Simulations were designed using the ADEMP approach. The covariate (age) was generated from a Beta distribution and transformed to the interval of 30–80 years, then categorized into five age groups. The outcome (VO₂peak) was generated as a function of age, the intervention effect, and random noise. Sample sizes of n = 20–100 were considered, together with scenarios without an intervention effect and with effect sizes of δ = 1, 2 and 3,5 ml/kg/min. In addition to the baseline scenario, scenarios involving increased asymmetry of the covariate distribution, absence of association between the covariate and the outcome, and nonlinear associations between the covariate and the outcome were included. We compared simple, block, and stratified randomization, as well as two CAR approaches: Pocock and Simon minimization and the general approach proposed by Hu and Hu.
Randomization procedures were evaluated using between-group imbalance, imbalance across covariate levels, and the standardized mean difference (SMD). For statistical inference, we used the t-test, a linear regression model including age as a covariate, the adjusted t-test, the bootstrap t-test, and the randomization test. Statistical inference was evaluated using Type I error, statistical power, bias, and root-mean-square error (RMSE).
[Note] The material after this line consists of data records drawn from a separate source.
First-principles data

Compound & Space group & Case & Functional & Remark & Result & experimental value \\
\hline
MoAl$_5$ & P6$_3$22 & neutral Al monovacancy (VAl) (site 2 of 3), 48-atom supercell & PBEsol & doubtful & density of states within about 0.4 eV of the Fermi level 0.289 states/eV per atom & - \\
In$_2$TeSe & R3m & 2D form, 2 ML & PBE+D3(BJ) & doubtful & ionization potential 5.1 eV & - \\
Zr$_3$Ti$_4$N$_7$ & C2/m & neutral Ti monovacancy (VTi) (site 2 of 2), 42-atom supercell, elemental reference states & PBEsol & - & defect formation energy 3.4 eV & - \\
Fe$_2$Co$_5$(100) slab & C2/m & 11.8 Å slab & r2SCAN & - & calculated band gap 0.0 eV & - \\
lead metagermanate (PbGeO$_3$) & R$\bar{3}$c & neutral O monovacancy (VO), 40-atom supercell, elemental reference states & PBEsol & - & defect formation energy 3.1 eV & - \\
ScCoSi & Pnma & - & PBE & - & lattice constant a 6.444 Å; lattice constant b 3.988 Å; lattice constant c 6.835 Å; density 4.990 g/cm³; mean distance to the nearest neighbour 2.458 Å; shortest distance between two atoms 2.329 Å & a = 6.401 Å (powder, Guinier X-ray diffraction, on the paper's own axes) \\
rock-salt calcium selenide(001) slab & - & 8.8 Å slab & r2SCAN & doubtful: it includes the strain energy of another functional's geometry & surface energy 0.4 J/m² & - \\
HfZr$_5$N$_6$(010) slab & C2/m & 14.5 Å slab & PET-OMAD-S (machine-learned potential) & - & surface energy 2.8 J/m² & - \\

To ensure the stability of the estimates, 7,000 simulation repetitions were performed, and uncertainty was evaluated using the Monte Carlo standard error.
Simple randomization resulted in the greatest variability in imbalance, whereas block, stratified, and CAR procedures were more effective at maintaining group balance. Relative imbalance decreased with increasing sample size across all procedures. Stratified randomization and CAR procedures also achieved the lowest SMD values, indicating more effective covariate balancing between the control and intervention groups.
Effect estimates were unbiased in all scenarios. RMSE decreased with increasing sample size for all methods, with the highest values observed for the t-test combined with simple or block randomization. Stratified randomization, CAR procedures, and the remaining statistical approaches achieved slightly lower RMSE values.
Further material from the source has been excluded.